We investigate strategies to mitigate the impact of environmental noise and surface influences in long-term monitoring of subsurface reservoirs using the borehole-deployable Portable Active Seismic Source (B-PASS). Unlike traditional surface seismic sources, the B-PASS system minimizes the impact of environmental factors such as temperature fluctuations and groundwater variations. This capability makes it particularly effective for long-term applications, especially CO2 storage monitoring. Field tests of B-PASS were conducted in a gas field with shallow formations consisting of highly attenuating beach sand. Using stacked repeatable signals, we achieved effective noise reduction and enhanced seismic data quality. Two source configurations—vertical and horizontal motion—were tested, demonstrating significant signal propagation distances of approximately 450 meters in highly attenuating layers.

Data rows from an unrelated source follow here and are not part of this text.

Simulation summary

the reaction CH3NCH* + O* → CH3NC* + OH* on Mo(111) / optB88-vdW//rev-vdW-DF2 (remark: the same calculation in rev-vdW-DF2 missed its lab check) / reaction barrier referenced to the separately adsorbed reactants: 0.79 eV
cyclo[C(CH<sub>2</sub>)CCCCHCH]_ad + O_ad → cyclo[C(CH)CCCCHCH]_ad + OH_ad on the (10-15) surface of Ru / rev-vdW-DF2 (remark: this method missed its lab check) / reaction barrier referenced to the separately adsorbed reactants: 1.54 eV
reaction RhCl(CO)<sub>2</sub>* + B* → Rh(CO)<sub>2</sub>* + BCl* on the Rh(211) surface / optB88-vdW//rev-vdW-DF2 (remark: the same calculation in rev-vdW-DF2 missed its lab check; a lower path, on which other bonds change too, may exist; the barrier may be too low, as DFT didn't follow the whole path) / reaction barrier referenced to the separately adsorbed reactants: 1.12 eV
NH<sub>3</sub>* + O* → NH<sub>2</sub>* + OH* on Si-terminated TaSi<sub>2</sub>(10-12) / optB88-vdW//rev-vdW-DF2 (remark: the same calculation in rev-vdW-DF2 missed its lab check; the surface itself rearranges; the barrier may be too low, as DFT didn't follow the whole path) / reaction barrier referenced to the separately adsorbed reactants: 0.89 eV
the reaction RuCl2(CO)3* + AlCl3* → RuCl(CO)3* + AlCl4* on Al-terminated RuAl(100) / rev-vdW-DF2 (remark: this method missed its lab check; only an estimate, as no saddle converged) / reaction barrier referenced to the separately adsorbed reactants: 0.20 eV
reaction CH<sub>2</sub>CHC* + O* → CHCHC* + OH* on the Ir(211) surface / r2SCAN+rVV10//rev-vdW-DF2 (remark: the same calculation in rev-vdW-DF2 missed its lab check) / reaction barrier referenced to the separately adsorbed reactants: 1.62 eV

## Sc2In3 [P4/m], (100) surface, 17.7 Å film
DFT-r2SCAN results
average nearest-neighbor distance ⟨dNN⟩: 3.050 Å
distance between the top and bottom atomic planes of the slab: 16.96 Å
shortest interatomic distance: 2.979 Å

## Sr2PdO4 [Pbam], (010) surface, 14.6 Å film
DFT-HSE06 results
average nearest-neighbor distance ⟨dNN⟩: 2.129 Å
distance between the top and bottom atomic planes of the slab: 13.49 Å
shortest interatomic distance: 1.998 Å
{"formula": "Ho₄Na₅Si₄O₁₆F", "sg": "I4̄, No. 82", "xc": "r²SCAN", "hole effective mass in the ab plane [m_0]": 20, "m_h* along c [m_0]": 4.5}
{"formula": "pyridine iodine monochloride", "sg": "P2₁/m, No. 11", "xc": "r2SCAN+rVV10", "effective hole mass along a direction 14° from the a axis [m_0]": 3.8, "effective mass of holes in the b direction [m_0]": 7.3, "hole effective mass at 14° from the normal to the ab plane [m_0]": 19}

DFT results

## diamond (C), substitutional Cu (Cu_C), charge -1, spin 1, about C2v symmetry, nucleus: C with 4 C at 1.53 to 1.55 Å, 3.97 Å from the atom with the most spin, mean of 4 alike
HSE06 hybrid DFT results
isotropic ¹³C hyperfine coupling constant: 12.4 MHz
dipolar part of the ¹³C hyperfine interaction, (A∥ − A_iso)/2: 1.74 MHz
integrated spin magnetization in the atom's Voronoi volume: 0.025 electrons
s contribution to the site's PAW-sphere spin magnetisation: 0.004 electrons
N_p↑ − N_p↓ in the atom's PAW sphere: 0.016 electrons

## 4H-SiC (P63mc), C–P defect pair (C_i–P_Si), 4H polytype, charge +1, spin 1, on the hexagonal site of Si, about Cs symmetry, nucleus: C with 1 C at 1.36 Å, 1 P at 1.70 Å and 1 Si at 1.82 Å, part of the defect, 1.36 Å from the atom with the most spin
PBEsol on HSE06 geometries results
isotropic ¹³C hyperfine coupling constant: 14.1 MHz
dipolar part of the ¹³C hyperfine interaction, (A∥ − A_iso)/2: 20.4 MHz
integrated spin magnetization in the atom's Voronoi volume: 0.541 electrons

## wurtzite ZnO, C dopant on an O site (C_O), charge -1, spin 1/2, about C1 symmetry, nucleus: C with 4 Zn at 1.95 to 1.97 Å, part of the defect and with the most spin
PBEsol on HSE06 geometries results
isotropic ¹³C hyperfine coupling constant: 39.4 MHz
dipolar part of the ¹³C hyperfine interaction, (A∥ − A_iso)/2: 44.9 MHz
integrated spin magnetization in the atom's Voronoi volume: 0.532 electrons

## monoclinic ZrO2 (P21/c), interstitial C, charge -1, spin 1/2, about C1 symmetry, nucleus: C with 1 O at 1.40 Å and 3 Zr at 2.19 to 2.47 Å, part of the defect and with the most spin
PBEsol on HSE06 geometries results
remark: this charge is never the stable one
isotropic ¹³C hyperfine coupling constant: 31.4 MHz
dipolar part of the ¹³C hyperfine interaction, (A∥ − A_iso)/2: 46.5 MHz
integrated spin magnetization in the atom's Voronoi volume: 0.504 electrons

DFT results

NbWTe4 [Cm] by DFT-r2SCAN (remark: doubtful: it includes the strain energy of another functional's geometry) -> energy of formation -0.27 eV/atom
ZrVP [Pnma], (100) surface, 13.1 Å film by revPBE -> work function 4.12 eV
rhombohedral AgAu4 [R-3m, No. 166] by MACE-MPA-0 (machine-learned potential) -> energy of formation -0.02 eV/atom
HfZr2Se6 [P-3m1], neutral Hf vacancy, 36-atom cell, from the pure elements by SevenNet-0+D3(BJ) (machine-learned potential) -> defect formation energy 6.38 eV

Crystal & Symmetry & Method & Result \\
\hline
tetragonal IrAsO$_{4}$ & No. 109 & WC & density of states within about 0.4 eV of the Fermi level 0.336 states/eV per atom; largest spin moment on one atom 0.000 μB \\
tetragonal Li$_{2}$RuSc$_{3}$ & No. 123 & DFT-LDA & density of states within about 0.4 eV of the Fermi level 0.970 states/eV per atom; largest spin moment on one atom 0.001 μB \\
tetragonal GaAlFe$_{6}$Si$_{4}$ & No. 139 & LDA (VWN) & density of states within about 0.4 eV of the Fermi level 0.634 states/eV per atom \\
orthorhombic Ag$_{2}$AlTi & No. 63 & r2SCAN meta-GGA & density of states within about 0.4 eV of the Fermi level 0.704 states/eV per atom; highest zone-centre vibration of the computed cell 286.6 cm⁻¹ \\
Cd3SeTe2 & C2/c & DFT-LDA & density of states within about 0.4 eV of the Fermi level 0.350 states/eV per atom \\
Mn2GaSi & Cmmm & DFT-LDA & density of states within about 0.4 eV of the Fermi level 0.802 states/eV per atom; spin polarisation near the Fermi level -43.48 %; largest spin moment on one atom 1.806 μB \\
tetragonal Zr$_{2}$Ti$_{2}$N & No. 123 & r2SCAN+SOC & density of states within about 0.4 eV of the Fermi level 0.881 states/eV per atom \\
tetragonal ZnAgAu$_{2}$ & No. 123 & TM & density of states within about 0.4 eV of the Fermi level 0.280 states/eV per atom \\
rhombohedral Pt$_{3}$O$_{8}$ & No. 148 & r2SCAN meta-GGA & density of states within about 0.4 eV of the Fermi level 0.595 states/eV per atom \\
monoclinic ScYCa$_{4}$Se$_{6}$ & No. 12 & r2SCAN meta-GGA & density of states within about 0.4 eV of the Fermi level 0.380 states/eV per atom; highest zone-centre vibration of the computed cell 230.2 cm⁻¹; energy of mixing from Ca2ScSe3 and Ca2YSe3 in the Immm structure 0.529 meV/atom \\
cubic InY$_{3}$O & No. 221 & MS-B86bl & density of states within about 0.4 eV of the Fermi level 0.650 states/eV per atom \\
orthorhombic Zn$_{6}$Pd$_{3}$Ti$_{2}$Zr & No. 44 & GGA-PBEsol & density of states within about 0.4 eV of the Fermi level 0.466 states/eV per atom; shear modulus (Hill average) 36.28 GPa; Young's modulus (Hill average) 100.4 GPa; highest zone-centre vibration of the computed cell 262.7 cm⁻¹; energy of mixing from TiPdZn2 and ZrPdZn2 in the F-43m structure 1.866 meV/atom; Poisson's ratio (Hill average) 0.383 \\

Simulation summary

PBEsol+DMFT predicts that tetragonal vanadium rhenium arsenide VReAs in P4/nmm, no. 129 has a largest long-lived d-shell local moment in the paramagnetic state of 0.124 μB, a maximum short-time (τ = 0) d-shell moment of 1.792 μB and an effective mass enhancement of 1.087.
r²SCAN predicts that tetragonal Rb2CdF2Br2 in I4/mmm, no. 139 (keeping the Rb2CdF2Cl2 lattice) has a softest optical mode frequency at q = 0 (negative if unstable) of 49.89 cm^-1, a ⟨ε∞⟩ of 2.842, a long-wavelength index of refraction (isotropic average) of 1.686 and a birefringence (ne − no) of 0.088.
RS-DDH+SOC predicts that triclinic indium bismuth tantalum oxide InBiTa2O8 in P-1, no. 2 ((001)-plane biaxial strain: -0.8%) has a calculated lowest direct band-gap energy E_dir of 4.698 eV.
r²SCAN+SOC predicts that CsCl-type CoSi in Pm-3m (-2.25% biaxial strain in the (001) plane) has a net magnetization of 0.38 μB per atom.
HSE06 gives tetragonal CaAgIn5 intermetallic in P4/mmm, no. 123 an electronic density of states near the Fermi level (within about 0.2 eV) of 0.401 states/eV per atom.
GGA-PBEsol predicts that trigonal Ga2Al2N3P in P3m1, no. 156 (keeping the In2Al2N3P lattice) has a softest optical mode frequency at q = 0 (negative if unstable) of 79.54 cm^-1.
GGA-PBEsol gives trigonal Ga4AlBAs6 in P3m1, no. 156 a softest optical mode frequency at q = 0 (negative if unstable) of 39.46 cm^-1.
r²SCAN+rVV10 gives monoclinic BiSbSTe2 in C2/m, no. 12 a cell volume per atom of 31.3 Å3/atom.
GGA-PBEsol gives trigonal Zr2S2SeTe in P3m1, no. 156 an electronic density of states near the Fermi level (within about 0.2 eV) of 0.254 states/eV per atom.
r²SCAN predicts that YCrF6 in Fm-3m (on the lattice of YTiF6) has a net magnetization of 0.38 μB per atom.
r²SCAN gives Mn3FeAu2C2 in Pm a net magnetization of 1.29 μB per atom.
PBEsol+SOC predicts that cubic V4Fe3W intermetallic in Im-3m, no. 229 has a net magnetization of 0.23 μB per atom.
r²SCAN predicts that orthorhombic TlIn4I4Br in Immm, no. 71 has a Γ-point frequency of the computational cell's topmost phonon branch of 86.55 cm^-1 and a ΔE_mix vs. Immm TlIn4I5 and Immm TlIn4Br5 of 2.917 meV per atom.
WC gives LaNi2As2 in I4/mmm (+1.5% biaxial strain in the (001) plane, other dimensions held) an electronic density of states near the Fermi level (within about 0.2 eV) of 0.541 states/eV per atom.
GGA-PBEsol predicts that monoclinic Y2La2ON3 in Pm, no. 6 has a heat of formation of -2.00 eV per atom.
PET-OMAD-S (machine-learned potential) predicts that rhombohedral TaZr3Mo3Al intermetallic in R3, no. 146 has a heat of formation of -0.05 eV per atom.
r²SCAN gives orthorhombic calcium germanide CaGe in Cmcm, no. 63 ((001)-plane biaxial strain: +1.5%) (remark: doubtful) a ⟨vF⟩ of 3.887 10⁵ m/s.
WC gives trigonal strontium calcium selenide Sr2CaSe3 in P-3m1, no. 164 an average electron effective mass of 0.39 m_0.
GGA-PBEsol predicts that In5P2As2Sb in I-4m2 has a heat of formation of -0.15 eV per atom.
rVV10 gives trigonal GaGe2SbSe5 in P3m1, no. 156 a cell volume per atom of 25.3 Å3/atom.
HSE12s gives tetragonal francium silver mercury sulfide FrAgHgS2 in I-4m2, no. 119 a calculated electronic band gap of 1.27 eV.
GGA-PBEsol gives tetragonal Al5P4Sb in I-4m2, no. 119 an elastic constant C13 of 59.85 GPa, an elastic constant C33 of 113.3 GPa, an elastic constant C44 of 51.58 GPa, a ν_VRH of 0.278, a theoretical Vickers hardness (Hv, empirical model) of 6.173 GPa and a polycrystalline P-wave velocity of 6.806 km s⁻¹.
BEEF-vdW gives orthorhombic NbWIrCu intermetallic in Pmm2, no. 25 a heat of formation of -0.09 eV per atom.
PBEsol+DMFT gives Hf2TiSe6 in P-3m1 (on the lattice of Hf2TiS6) a calculated electronic band gap of 0.00 eV.
In experiments on AgInSe2 (I-42d), the formation enthalpy is -241.8 kJ/mol, or -0.6265 eV/atom. HSE06 predicts that CuAu-ordered AgInSe2 in P-4m2 has a heat of formation of -0.54 eV per atom.
r²SCAN0 gives Ga3AlSb4 in P3m1 a calculated lowest direct band-gap energy E_dir of 1.605 eV.
HSE06 predicts that orthorhombic SrGa2Al4 intermetallic in Cmmm, no. 65 has an electronic density of states near the Fermi level (within about 0.2 eV) of 0.405 states/eV per atom.
r²SCAN gives monoclinic niobium vanadium nitride Nb2V4N3 in C2, no. 5 a mass per unit volume of 6.967 g/cc, a mean NN distance of 2.007 Å, a lattice parameter a of 5.009 Å, a unit-cell parameter b of 8.740 Å, a cell length c of 4.703 Å and a lattice angle β of the conventional cell of 92.15 °.
r²SCAN predicts that monoclinic Ca2AlGeP in P21/m, no. 11 (remark: doubtful: the gap is so narrow that the bands may be inverted) has an average electron effective mass of 0.28 m_0.
PBEsol+SOC predicts that tetragonal Pt2CdAl intermetallic in P4/mmm, no. 123 (remark: doubtful) has a ⟨vF⟩ of 7.250 10⁵ m/s.
MACE-MPA-0 (machine-learned potential) predicts that tetragonal SrMo2Si2C in P4/mmm, no. 123 has a cell volume per atom of 16.8 Å3/atom.
HSE06 predicts that orthorhombic Zr2Co2Cu intermetallic in Immm, no. 71 has a heat of formation of 0.02 eV per atom.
DFT results

| formula | space group | case | method | remark | cell volume per atom [A^3/atom] | experiment |
|---|---|---|---|---|---|---|
| C2H14F4O5TeZr | P-1, No. 2 | - | SevenNet-0+D3(BJ) (machine-learned potential) | - | 10.0 | - |
| Pd5Ru | C2/m, No. 12 | +1.6% uniaxial strain along [100] | SOGGA | - | 14.2 | - |
| WMoTa2Si2C6 | Cm, No. 8 | +2.4% biaxial strain in the (001) plane | r2SCAN+D3(BJ)-ATM | - | 12.6 | - |
| CoFe2Ge | F-43m, No. 216 | - | r²SCAN | - | 11.6 | - |
| Cr10WRe | P-1, No. 2 | +2% biaxial strain in the (001) plane | PET-OMat-S (machine-learned potential) | - | 12.6 | - |
| SnPbSeTe | P4mm, No. 99 | - | PET-OMat-S (machine-learned potential) | - | 32.0 | - |
| VTa4CrB6 | P2/m, No. 10 | - | r²SCAN | - | 11.1 | - |
| YScSe3 | P2_1/m, No. 11 | - | SevenNet-l3i5 (machine-learned potential) | - | 27.3 | - |
| Au3CuIn2 | P3m1 | - | GGA-PBEsol | - | 18.1 | - |
| AlNi5Nb2 | Pmmm, No. 47 | - | PET-OMat-S (machine-learned potential) | doubtful: it relaxed to a cell whose proportions differ from the given one's by over 8% | 13.1 | - |
| EuHCl | P4/nmm, No. 129 | -0.5% uniaxial strain along [110] | GGA-PBEsol | - | 17.3 | - |
| Bi2AgF8 | C2/m, No. 12 | - | WC | - | 13.4 | - |
| MnFeO3 | P2_1/m, No. 11 | - | GGA-PBEsol | - | 10.2 | - |
| NbTlNa2O4 | I-42m, No. 121 | - | SCAN | - | 16.4 | - |
| FeCs2Se2 | Ibam, No. 72 | - | HSE | - | 36.3 | - |
| Al5IrFe4 | P4/mmm, No. 123 | - | SevenNet-l3i5 (machine-learned potential) | - | 12.1 | - |
| TiMg2O4 | I-42d, No. 122 | - | rigid-ion Morse (force field) | - | 12.8 | - |
| Bi2SnHg | Fm-3m, No. 225 | at 1.5 GPa | GGA-PBEsol | - | 27.0 | - |
| CaO | - | +1.2% uniaxial strain along [110] | HSE | - | 13.9 | unstrained CaO (Fm-3m): volume = 13.97 Å³/atom (293 K, diffraction) |
| Zn2Mg2TeS3 | Cm, No. 8 | - | r²SCAN | - | 23.2 | - |
| WV2SiGe5 | P1, No. 1 | -2.4% uniaxial strain along [010] | PET-MAD-S 1.6 (machine-learned potential) | - | 14.0 | - |
| Ni4CaSr3O8 | Pm, No. 6 | - | r²SCAN | - | 12.5 | - |
| 1T-NbTe2 | - | -0.8% uniaxial strain along [11-20] | PBEsol+D3(BJ)-ATM | - | 23.7 | unstrained NbTe2 (C2/m): volume = 26.20 Å³/atom (diffraction) |
| WS3 | Pm-3m, No. 221 | +0.5% uniaxial strain along [111] | r²SCAN | doubtful: the k-mesh, or the interpolation on it, may be too coarse | 25.4 | - |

Simulation summary

Compound; System; Functional; ⁶⁹Ga quadrupole coupling constant [MHz]; Quadrupole asymmetry parameter; Spin density integrated over the atom's Voronoi cell [electrons]; Local s-channel spin population (PAW-sphere projection) [electrons]; p-projected spin magnetization within the atom's PAW sphere [electrons]; d-projected spin magnetization within the atom's PAW sphere [electrons]
GaN; defect pair of a N vacancy defect and Fe at the Ga position, charge +2, spin 2, about Cs symmetry, nucleus: Ga with 4 N at 1.93 to 1.96 Å, 3.21 Å from the atom with the most spin, mean of 2 alike; hybrid DFT (HSE06); 7.93; 0.20; 0.011; 0.003; 0.006; 0.004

{"formula": "CuGeAsTe", "sg": "P-3m1", "case": "(0001) surface", "xc": "the study of adsorption in HSE06+D4 (starting from r²SCAN+rVV10's structures)", "adsorption energy E_ads of COOH calculated using HSE06 with the D4 dispersion correction [eV]": -0.62, "adsorption energy E_ads of HCOO calculated using HSE06 with the D4 dispersion correction [eV]": -0.26, "HSE06-D4 relative adsorption energy ΔΔE_ads(COOH − HCOO) [eV]": -0.36}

Deeper source deployment proved advantageous, reducing noise interference in body waves and enhancing the signal-to-noise ratio (S/N ratio) by up to 5 times compared to surface source deployment. A 19-hour stability test involving 2,250 shots demonstrated consistent waveform reliability, with stacking providing an hourly temporal resolution. Environmental noise significantly influenced signal propagation, and midnight was identified as the optimal operational period due to reduced ambient noise. Therefore, by considering the daily temporal variation of the S/N ratio of the field before the long-term monitoring, we can identify the optimal operation time of the monitoring. To clarify the optimal stacking number, furthermore, we constructed the relationship among the stacked number, offset (source-receiver distance), and S/N ratio. These findings suggest that the B-PASS system offers a reliable solution for continuous seismic monitoring even in attenuated and environmentally influcenced geological layers by considering the optimal monitoring time and staking number.